» Activity:
Using the passage on the Supreme Court decision and corporations in politics, answer these questions.
1. Which state does Senator Russ Feingold represent?
2. How many justices joined Chief Justice John Roberts in the decision?
3. Which part of McCain-Feingold is not affected by the decision?

» Text passage:
What to do about the decision by U.S. Supreme Court to
-- in the words of Wisconsin Senator Russ Feingold --
"(ignore) important principles of judicial restraint
and respect for precedent" in order to make
corporations the dominant players in American politics?

Of course, there will be legislative scrambling at the
local, state and federal levels. The decision by Chief
Justice John Roberts and four other justices to reject
history and precedent in order to put a radical pro-
corporate spin on the First Amendment throws into
question rules designed to regulate even the worst
campaign abuses by business interests.

Feingold, the Wisconsin Democrat who leant his name to
the McCain-Feingold Bipartisan Campaign Finance Reform
Act of 2002, will be working overtime to defend not
just the progress he has made as a reformer but a
century of clean-government legislation.

"It is important to note that the decision does not
affect McCain-Feingold's soft money ban, which will
continue to prevent corporate contributions to the
political parties from corrupting the political
process. But this decision was a terrible mistake,"

» Records supplied:

Rb3LaBr6 (C2/m)

This crystal was modelled from Rb3LaCl6 (P-1) by replacing Cl by Br.

Method
r2SCAN: meta-GGA DFT (our DFT code), gave the structure
HSE06: hybrid DFT (our DFT code), at the r2SCAN geometry
PBEsol: plane-wave DFT (our DFT code), relaxed for itself
SevenNet-0: machine-learned potential, relaxed for itself

Computing times, on virtual CPUs of a shared Intel Xeon server
Method | k-points | One run
r2SCAN (our DFT code) | 4×4×4 | 2.6 min on 1 CPU
PBEsol (our DFT code) | 4×4×4 | 84 s on 1 CPU
HSE06 (our DFT code) | 2×2×2 | 1.7 min on 1 CPU
DD-RSH-CAM (VASP) | 2×2×2 | not given
HSE06+BSE (VASP) | 3×3×3 | not given
SevenNet-0 | n/a | under 1 s on 1 CPU
One run is the wall time to compute the 10-atom cell from scratch, at fixed geometry with those k-points, plus any analysis of its bands, orbitals and charges, which differs between methods. One run of DD-RSH-CAM (VASP) leaves out the run for its permittivity. The time of a method with +BSE in its name includes its semilocal bands and screening, but not the run whose gap it borrows.

The formation energy's elemental references include the Br2 molecule.

Structure
Monoclinic, C2/m (No. 12), with a = 14.277 Å, b = 8.420 Å, c = 8.554 Å, β = 123.0°
Br 8j (0.0766, 0.257, 0.348), 4i (0.2770, 0, 0.150)
Rb 2a (0, 0, 0), 4i (0.2449, 0, 0.718)
La 2d (0, 1/2, 1/2)

La has 6 Br at 2.94 to 2.95 Å.

Stability
At 0 K, r2SCAN finds a vibration that is very soft or unstable.

Properties
Property | r2SCAN | HSE06 | PBEsol | SevenNet-0
Band gap (eV) | 4.57 | 5.50 | 4.15 | n/a
Formation energy (eV/atom) | −2.225 | n/a | −1.981 | −2.003
Volume per atom (Å³) | 43.13 | n/a | 41.70 | 44.34
Mean electronic permittivity | 2.58 | n/a | 2.77 | n/a
Highest TO phonon at Γ (cm⁻¹) | 164 | n/a | 164 | 148

In r2SCAN the gap is nearly direct; the valence edge is mainly Br p; the conduction edge is mainly La f. The hybrid DD-RSH-CAM in the program VASP disagrees on the band gap, giving 7.51 eV.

B4P2AsSb (Pmm2)

The starting structure is that of B2PAs (P-4m2), with half of the As replaced by Sb in one ordered arrangement.

Method
We optimised the atoms and lattice with plane-wave r2SCAN in VASP, keeping the symmetry. We then ran the hybrid PBEsol0 (PySCF) on the result. For comparison we relaxed it with PBEsol (VASP).

Computing times, on virtual CPUs of a shared AMD EPYC server
Method | k-points | One run
r2SCAN (VASP) | 8×4×5 | not given
r2SCAN (GPAW) | 8×4×5 | 1.7 min on 2 CPUs
PBEsol (VASP) | 8×4×5 | not given
GLLB-SC (GPAW) | 8×4×5 | 59 s on 2 CPUs
PBEsol0 (PySCF) | 4×2×3 | not given
One run is the wall time to compute the 8-atom cell from scratch, at fixed geometry with those k-points, plus any analysis of its bands, orbitals and charges, which differs between methods.

The formation energy's elemental references include orthorhombic P.

Structure
data_B4P2AsSb
_symmetry_space_group_name_H-M 'Pmm2'
_symmetry_Int_Tables_number 25
_cell_length_a 3.368
_cell_length_b 6.745
_cell_length_c 4.794
_cell_angle_alpha 90
_cell_angle_beta 90
_cell_angle_gamma 90
loop_
_atom_site_label
_atom_site_fract_x
_atom_site_fract_y
_atom_site_fract_z
B1 0 0 0.2471
B2 0.5 0.2348 0.7735
B3 0 0.5 0.2042
P1 0 0.2428 0.0001
As1 0.5 0 0.5036
Sb1 0.5 0.5 0.4979

Properties
Property | Method and value
Band gap (eV) | r2SCAN gives 0.81, PBEsol0 gives 2.06, PBEsol gives 0.56
Formation energy (eV/atom) | r2SCAN gives −0.100, PBEsol gives −0.049
Volume per atom (Å³) | r2SCAN gives 13.61, PBEsol gives 13.49
Bulk modulus (GPa) | PBEsol gives 143

In r2SCAN the gap is indirect; the valence edge is mainly B p and Sb p.

Stability
At 0 K, r2SCAN finds no imaginary vibration at the zone centre.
Computed properties of Li2BaSiO4 (I-42m)

Li2BaSiO4 was derived from Li2BaGeO4 (I-42m; itself a constructed crystal) by replacing Ge by Si.

How was it computed?
The geometry is from r2SCAN (our DFT code, 500 eV cutoff) under symmetry constraints. Single-point runs followed with the hybrid HSE06 (our DFT code) and RPA@r2SCAN (VASP). Values from PBEsol (our DFT code) follow a separate relaxation.

Computing times, on virtual CPUs of a shared AMD EPYC server
Method | k-points | One run
r2SCAN (our DFT code) | 7×7×7 | 36 s on 1 CPU
PBEsol (our DFT code) | 7×7×7 | 22 s on 1 CPU
r2SCAN (our DFT code, second run) | 7×7×7 | 32 s on 1 CPU
TASK (VASP) | 7×7×7 | not given
DD-r2SCANH (VASP) | 4×4×4 | not given
HSE06 (our DFT code) | 4×4×4 | 32 s on 1 CPU
RPA@r2SCAN (VASP) | n/a | not given
HSE06+BSE (VASP) | 6×6×6 | not given
One run is the wall time to compute the 8-atom cell from scratch, at fixed geometry with those k-points, plus any analysis of its bands, orbitals and charges, which differs between methods. One run of DD-r2SCANH (VASP) leaves out the run for its permittivity. The time of a method with +BSE in its name includes its semilocal bands and screening, but not the run whose gap it borrows. The RPA's time for a cell covers about twenty starts of its program, on the primitive cell and several k-meshes, which count as one run.

The RPA's numerical error is about 5 meV per atom in a crystal with a clear gap and 15 in one without, or at times three times that, so it doesn't resolve smaller differences.

Where are the atoms?
Tetragonal, I-42m (No. 121), with a = 5.300 Å, c = 7.034 Å
Li 4d (0, 1/2, 1/4)
O 8i (0.177, 0.177, 0.361)
Si 2b (0, 0, 1/2)
Ba 2a (0, 0, 0)

Ba has 8 O at 2.61 to 2.86 Å; Li has 4 O at 2.10 Å; Si has 4 O at 1.65 Å.

What does the calculation predict?
Property | Method and value
Band gap (eV) | r2SCAN gives 5.38, HSE06 gives 6.38, PBEsol gives 4.66
Formation energy (eV/atom) | r2SCAN gives −2.818, PBEsol gives −2.674, RPA@r2SCAN gives −2.868
Volume per atom (Å³) | r2SCAN gives 12.35, PBEsol gives 12.17
Mean static permittivity | r2SCAN gives 10.6, PBEsol gives 10.5
Bulk modulus (GPa) | PBEsol gives 90
Harmonic-mean electron mass (m_e) | r2SCAN gives 0.515, PBEsol gives 0.494

In r2SCAN the gap is indirect; the valence edge is mainly O p. The hybrid DD-r2SCANH in the program VASP disagrees on the band gap, giving 8.23 eV. Excitons were added by the Bethe-Salpeter equation (HSE06+BSE, in VASP), on PBEsol bands moved rigidly to the gap of HSE06. In tests, such excitons' binding energies lay up to 35% above those of published calculations. The ions are held still. In a polar crystal their screening weakens the real binding, at times severalfold if it is well under 1 eV. The equation's k-mesh and limited bands can put its refractive index 5% off, or 10% near the absorption edge. HSE06's gap is often 1 to 3 eV too narrow in a wide-gap crystal, and about 1 eV in a thin film, which puts the excitons too low by as much, and an index up to 15% too high. In HSE06+BSE, the lowest direct exciton's binding energy is 0.68 eV, the lowest bright exciton's energy is 5.79 eV and the mean refractive index at 589 nm is 1.84. The binding energy counts from the smallest direct gap, and that exciton is bright. The cohesive energies that follow leave out zero-point motion and spin-orbit coupling. Auxiliary-field quantum Monte Carlo (AFQMC, in our DFT code with VASP) gives a cohesive energy of 5.49 ± 0.07 eV/atom at the r2SCAN geometry, while PBEsol gives 5.66, r2SCAN gives 5.46, Hartree-Fock gives 3.73 and the RPA on Hartree-Fock's orbitals gives 5.13.

What is known of its stability?
At 0 K, r2SCAN finds no imaginary vibration at the zone centre.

» Result of this task:
1. Wisconsin
2. Four
3. Its soft money ban